The reaction from the industry has been one of outrage given the pressure that the government has been applying to reduce premiums.
The estimated £1.6bn increase in revenue that this rise should deliver to the Treasury by 2020-21 can legitimately be passed on to our customers as it is an increase in tax. AA Insurance estimates that the IPT hike will add around £5 to the average home policy while tax experts at PwC believes that the cost of the average buildings and contents policy will rise by £12 as a result.
However a question mark hangs over whether insurers will absorb the cost themselves. It is an incredibly competitive market both in the commercial and personal lines sectors and margins are tighter than ever. In the current environment, this could lead to greater consolidation or some exiting from affected markets according to some industry commentators which would surely be to the detriment of the consumer if it led to less choice?
Any increase in cost could lead to customers cutting back on the level of cover they take out or even foregoing it altogether – a situation that no-one wants.
If insurers do choose to pass on the costs, what will this mean for your clients?
Policies incepted on or renewed on or after 1st November 2015 will attract the new IPT rate of 9.5% regardless of when you actually provided the quote or any applicable rate guarantee. Any mid-term change which results in the payment of an additional premium will also attract the new rate as will any adjustment or cancellation which results in a refund of premium.
The existing IPT rate of 6% will apply to those policies incepted or renewed prior to 1st November so long as the insurer has entered the premium on to their systems by the end of February next year. The new rate of IPT of 9.5% will apply to any mid-term changes that take place on or after 1st November resulting in an additional premium however the old rate of 6% will apply to any changes that result in a refund.
It’s going to be a waiting game to see whether household insurers to choose to hike up premiums, become more selective in the risks they write or possibly exit some areas of business altogether.
It’s also going to be interesting to see whether the Chancellor chooses to weigh up the market reaction before deciding whether to push IPT up again in future budgets.

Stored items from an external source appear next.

Surrogate-model predictions

Formula & Symmetry & System & Theory & Remark & Result \\
\hline
monoclinic HfO$_2$ & #14 & pair made of an iodine-on-oxygen substitution and a phosphorus-on-oxygen substitution (I$_{\mathrm{O}}$–P$_{\mathrm{O}}$) & surrogate DFT-HSE06 & - & association energy (isolated defects minus complex) for I$_{\mathrm{O}}^{•}$ + P$_{\mathrm{O}}^{•••••••}$ → (I$_{\mathrm{O}}$–P$_{\mathrm{O}}$)$^{••••••••}$ -0.26 eV \\
CaF2 & Fm-3m & Ag on Ca's site next to interstitial Li & estimated DFT-HSE06 & shallow levels aren't counted & E(0/+) - E$_{VBM}$ 1.7 eV \\
α-quartz GeO$_2$ & - & pair made of a boron-on-germanium substitution and a titanium-on-germanium substitution (B$_{\mathrm{Ge}}$–Ti$_{\mathrm{Ge}}$) & estimated DFT-HSE06 & shallow levels aren't counted & E$_{CBM}$ - E(-/0) 3.68 eV \\
α-quartz SiO$_2$ & #154 & pair made of an arsenic-on-silicon substitution and a cadmium-on-silicon substitution (As$_{\mathrm{Si}}$–Cd$_{\mathrm{Si}}$) & estimated DFT-HSE06 & - & association energy (isolated defects minus complex) for As$_{\mathrm{Si}}^{•}$ + Cd$_{\mathrm{Si}}$′′ → (As$_{\mathrm{Si}}$–Cd$_{\mathrm{Si}}$)′ 2.41 eV \\
garnet Y$_3$Al$_5$O$_{12}$ & - & oxygen-vacancy-assisted migration of oxygen-site sulfur, +2 charge state & ML-DFT-HSE06 & - & migration barrier 1.8 eV \\
hafnon (HfSiO$_4$) & - & pair made of an aluminum-on-silicon substitution and a beryllium-on-silicon substitution (Al$_{\mathrm{Si}}$–Be$_{\mathrm{Si}}$) & ML-predicted DFT-HSE06 & - & association energy (isolated defects minus complex) for Fermi level at the valence band maximum 0.6 eV \\
hexagonal La$_2$O$_3$ & - & oxygen-vacancy-assisted migration of oxygen-site phosphorus, +1 charge state & estimated DFT-r2SCAN & - & migration barrier 1 eV \\
4H-SiC & - & N$_{\mathrm{i}}$ diffusion, -3 charge state & ML-estimated DFT-r2SCAN & - & migration barrier 2.48 eV \\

Estimates for ideal, clean interfaces

formula	functional	remark	work of separation [J m⁻²]
Y(0001) deposited on MnP-type NiGe(210)	ML-predicted r²SCAN+rVV10	this method has passed no lab check, and failed one on pairs that react	3.1
hexagonal NbSi2(10-10)/CsCl-type YbIn(110) interface	ML-predicted r²SCAN+rVV10	-	2.41
rock-salt ErAs(100)/monoclinic NdS2(100) interface	ML-predicted r²SCAN+rVV10	this method failed a lab check: work of separation	1.48
monoclinic ZrO2(11-1)/monoclinic InTaO4(010) interface	ML-predicted r²SCAN+rVV10	-	1.04
TiSi2(010) (Cmcm)/cubic K2SnCl6(111) interface	ML-predicted r²SCAN+rVV10	this method failed a lab check: work of separation	1.52
orthorhombic CaMnO3(010)/tetragonal RbAlF4(001) interface	ML-predicted r²SCAN+rVV10	-	0.59
body-centered tetragonal In(110)/orthorhombic ScGe2(010) interface	ML-predicted r²SCAN+rVV10	-	1.48
tetragonal WSi2(110)/hexagonal ScB2(10-11) interface	ML-predicted r²SCAN+rVV10	-	3.51
TiN(001) deposited on B-type pentoxide-type Nb2O5(100)	ML-predicted r²SCAN+rVV10	this method failed a lab check: a work of adhesion's change between two substrates	1.58
P6/mmm ThNi2(10-10) on Pnma GeSe(100)	ML-predicted r²SCAN+rVV10	this method failed a lab check: work of separation	2.47
cubic CoSi(100)/β-Zr2N2S(0001) interface	ML-predicted r²SCAN+rVV10	this method failed a lab check: work of separation	2.05
Fm-3m CsF(100) on Pbcn Rh2O3(010)	ML-predicted r²SCAN+rVV10	-	0.7
CsCl-type LiTl(110)/hexagonal PdTe(10-10) interface	ML-predicted r²SCAN+rVV10	-	1.21
tetragonal FePt(001)/D03 LaMg3(100) interface	ML-predicted r²SCAN+rVV10	-	3.17
orthorhombic Rh2O3(100)/tetragonal SrWO4(001) interface	ML-predicted r²SCAN+rVV10	-	1.91
bcc Cs(110)/orthorhombic ScAlO3(100) interface	ML-predicted r²SCAN+rVV10	this method failed a lab check: work of separation	0.73
cubic AlAs(110)/sulvanite-type Cu3TaTe4(110) interface	ML-predicted r²SCAN+rVV10	-	0.72
FeB-type ZrGe(001)/marcasite-type NiSb2(010) interface	ML-predicted r²SCAN+rVV10	-	1.45
P63/mcm Zr5Ge3(10-10) on Pnma PrScO3(001)	ML-predicted r²SCAN+rVV10	this method failed a lab check: work of separation	2.44
cubic Cu3Au(110)/orthorhombic SiS2(110) interface	ML-predicted r²SCAN+rVV10	this method failed a lab check: work of separation	0.55
trigonal Zr5Te6(10-10)/rhombohedral RbTmS2(0001) interface	ML-predicted r²SCAN+rVV10	this method failed a lab check: work of separation	0.34
orthorhombic YSi(010)/orthorhombic MoO3(100) interface	ML-predicted r²SCAN+rVV10	this method failed a lab check: work of separation	3.09
C2/m Nb6C5(11-1) on P4/mmm FePt(101)	ML-predicted r²SCAN+rVV10	-	3.19
cubic CuI(100)/rhombohedral RbLaO2(10-14) interface	ML-predicted r²SCAN+rVV10	-	0.55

Surrogate-model predictions

[surrogate HSE06] HfO2 in Pca21, one S atom in place of a host O atom and substitutional Mg on the Hf site on neighbouring sites: binding energy for Mg_Hf(-2) + S_O(+4) → Mg_Hf–S_O(+2) = 3.27 eV
[surrogate HSE06] 4H-SiC, vacancy on the C site next to an extra, interstitial F atom: binding energy (positive if they attract) (v_C(+2) + F_i(-1) → v_C–F_i(+1)) = 2.82 eV
[ML-r2SCAN] GeO2 in P42/mnm, +2 state of Ca in interstitial configuration, rutile: hopping barrier for long-range diffusion = 0.45 eV
[surrogate HSE06] wurtzite ZnO in P63mc, nearest-neighbor pair of substitutional As on the O sublattice and Ag replacing a Zn atom (remark: shallow levels aren't counted): +4/+2 level relative to the VBM = 0.47 eV
[surrogate HSE06] c-Si, substitutional Zn on the Si site immediately neighbouring a single Cl interstitial: binding energy (positive if they attract) (Zn_Si(0) + Cl_i(+1) → Zn_Si–Cl_i(+1)) = 1.24 eV
[estimated HSE06] HfZrO4 in Pc, selenium on the oxygen site beside a calcium atom occupying a hafnium site, an ordered alloy: charge-neutral pair binding energy = 2.63 eV
[ML-HSE06] zinc-blende InP, As_In-C_P complex: pair binding energy at total charge +1 = 0.93 eV
[ML-estimated HSE06] zinc-blende GaAs in F-43m, complex of Ba on the Ga site and an O_As substitution: stabilization energy of the pair in Ba_Ga(-1) + O_As(-1) → Ba_Ga–O_As(-2) = 1.27 eV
Machine-learning estimates, not calculations

estimated r2SCAN predicts that Pd_int in the +2 charge state in Ga2O3 (β-phase) has a kinetic barrier to long-range diffusion of 0.86 eV.
ML-estimated HSE06 predicts that Te hopping via vacancies in SiO2 (space group P3221) (α-quartz, on O's site, paired with a vacancy of O, charge 0) has a hopping barrier for long-range diffusion of 5.1 eV.
estimated r2SCAN gives Mo migration by the vacancy mechanism in SiC (space group P63mc) (4H, on C's site, paired with a vacancy of C, charge +2) a migration enthalpy of 5.67 eV.
ML-predicted r2SCAN predicts that As_Te with a neighbouring V_Te with charge +1 in ZnTe (space group F-43m) (zinc-blende) has a migration barrier of 1.53 eV.
estimated HSE06 predicts that interstitial As diffusion in ZrO2 (space group P42/nmc) (tetragonal, charge +3) has an energy barrier for diffusion (excluding formation) of 1.91 eV.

Neither calculated nor measured, every value below is a machine-learned model's estimate of what the named method would find. Some random noise has been added.

[ML-estimated HSE] The binding energy (positive if they attract) (between neutral defects) for a complex of interstitial Ta and a Ti substitutional on N (Ta_i–Ti_N) in sinoite (disilicon dinitride oxide) is about 4.2 eV.
Our ML-estimated HSE estimate of the total binding energy (fully separated minus clustered, neutral charge states throughout) for the CBe3V complex in silicon is about 4.75 eV.
Checked the ML-estimated r2SCAN+rVV10 work of adhesion (energy per area to part the interface into relaxed surfaces, leaving the impurity where the energy is lower) for the Au(111)/YOF(0001) (rhombohedral oxyfluoride type) stack with F at 3/4 monolayer coverage between the layers (remark: this method failed a lab check: a work of adhesion's change between two substrates) and got 1.1 J/m².
For the Sb<sub>Si</sub>–Au<sub>i</sub> pair in zinc-blende SiGe (an ordered alloy), the ML-estimated HSE complex binding energy for neutral defects (energy released on pairing) is 1.09 eV.
With exchange and correlation described by ML-estimated HSE, the binding energy of the complex (positive if bound) for neutral defects for the sulfur–boron complex (S_O–B_i) in monoclinic zirconia (P2_1/c) is 0.3 eV.
Next is an interface between HfGe and Ge(110) containing the Pd_i defect (remark: an idealized interface), where ML-estimated r²SCAN puts the interface segregation energy at about -1.72 eV.
When LaAlO₃(112̄0) (rhombohedral perovskite type) covered first with F at 0.17 monolayer coverage and then with TiN(001) (remark: not checked against measurements) is treated with ML-estimated r²SCAN, the work of separation (relaxed separated slabs minus the joined interface, per unit area, with the impurity on its preferred side) is 1.6 J/m².
The ML-estimated HSE number for the E_b (energy cost of separating the pair) for neutral defects of a cadmium–antimony defect pair (Cd_Ga–Sb_As) in CuAu-type InGaAs₂ (ordered arrangement of the alloy atoms) is 0.7 eV.
Machine-learning estimates, not calculations

Crystal	Method	Remark	Work of separation [J/m²]
Ni (111)–BaO-terminated BaZrO3 (001) interface	ML-estimated r2SCAN+rVV10	this method failed a lab check: a work of adhesion's change between two substrates	1.04
I4/mcm Zr2Si (211)/I4/mcm Hf2Si (211) stack	ML-estimated r2SCAN+rVV10	-	3.83
I4/mcm Ta2Si (101)/P-6m2 NbN (10-11) stack	ML-estimated r2SCAN+rVV10	-	4.32
Pnma GeSe(100) on P42/mnm MgF2(101)	ML-estimated r2SCAN+rVV10	-	0.3
P6_3/mcm Zr5Si3 (10-10)/Fd-3m La2Hf2O7 (110) stack	ML-estimated r2SCAN+rVV10	this method failed a lab check: work of separation	1.36
P4mm BaTiO3 (100)/I-42m Cu2HgSiTe4 (001) stack	ML-estimated r2SCAN+rVV10	-	0.8
Pm-3m TmIn3(111) on Pm-3m ScPt3(111)	ML-estimated r2SCAN+rVV10	-	3.03
Pbcn W2C (101)/P2_1/m MoTe2 (001) stack	ML-estimated r2SCAN+rVV10	-	2.02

Approximate values: calculated results with some random noise added.

Density functional theory with approximate r2SCAN meta-GGA puts the partitioning energy (bulk Ge minus bulk Si0.25Ge0.75) for Bi substituting for Ge or Si at the interface of Ge grown on Si0.25Ge0.75(001) (1.59×10¹⁴ cm⁻²) (remark: the alloy is an ordered stand-in) at 0.0 eV.
Next is an interfacial Mn impurity occupying the Al, Ga or In site in the In0.5Al0.5As-on-In0.5Ga0.5As(001) heterostructure (1.44×10¹⁴ cm⁻²), where approximate r2SCAN meta-GGA puts the impurity energy difference (In0.5Al0.5As bulk minus In0.5Ga0.5As bulk) at about 0.15 eV.
If you need the impurity energy difference (AlN bulk minus GaN bulk) for interfacial N-site Bi in the AlN/GaN(0001) heterostructure (2.85×10¹⁴ cm⁻²), approximate r2SCAN meta-GGA gives 2.23 eV.
What does approximate HSE06 hybrid DFT give for the solute partitioning energy from silicon into Si0.5Ge0.5 of In in place of Ge or Si at the interface of Si0.5Ge0.5 on Si(110) (1.19×10¹⁴ per cm²) (remark: the alloy is an ordered stand-in)? about -0.27 eV.
The approximate HSE06 hybrid DFT data give the partitioning energy (bulk Ge minus bulk Si) for Al substituting for Ge or Si at the Ge/Si(110) heterointerface (1.59×10¹⁴ cm⁻²) as about -0.83 eV.
Estimated impurity energy difference (In0.5Al0.5P bulk minus In0.5Ga0.5P bulk) for interfacial P-site O in the In0.5Al0.5P/In0.5Ga0.5P(001) heterostructure (1.55×10¹⁴ cm⁻²) (approximate r2SCAN meta-GGA): about -0.84 eV.
In the case of C in place of As at the interface of Al0.25Ga0.75As on GaAs(001) (1.56×10¹⁴ per cm²), the impurity energy difference (Al0.25Ga0.75As bulk minus GaAs bulk) from approximate HSE06 hybrid DFT is about -0.07 eV.
Next is B substituting for Ge or Si at the Si0.5Ge0.5/Si(001) heterointerface (1.69×10¹⁴ cm⁻²) (remark: the alloy is an ordered stand-in), where approximate r2SCAN meta-GGA puts the solute partitioning energy from silicon into Si0.5Ge0.5 at -0.22 eV.
Question: For the Si0.5Ge0.5/Si(110) heterojunction with F incorporated interstitially at the interface (1.19×10¹⁴ cm⁻²) (remark: the alloy is an ordered stand-in), what is the solute partitioning energy from silicon into Si0.5Ge0.5 in approximate r2SCAN meta-GGA? Answer: about -0.09 eV.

Let’s face it, all taxes are reviewed regularly and as IPT hasn’t gone up since 2011, it could well be in his sights as a future revenue generator for the Treasury. Some in the industry are speculating that he could look to bring it in line with VAT. As the average IPT rate in the EU is over 10% while in Germany it is as high as 19%, further increases could be argued away as bringing the UK in line with its European neighbours.
They do say that nothing is certain except for death and taxes don’t they?!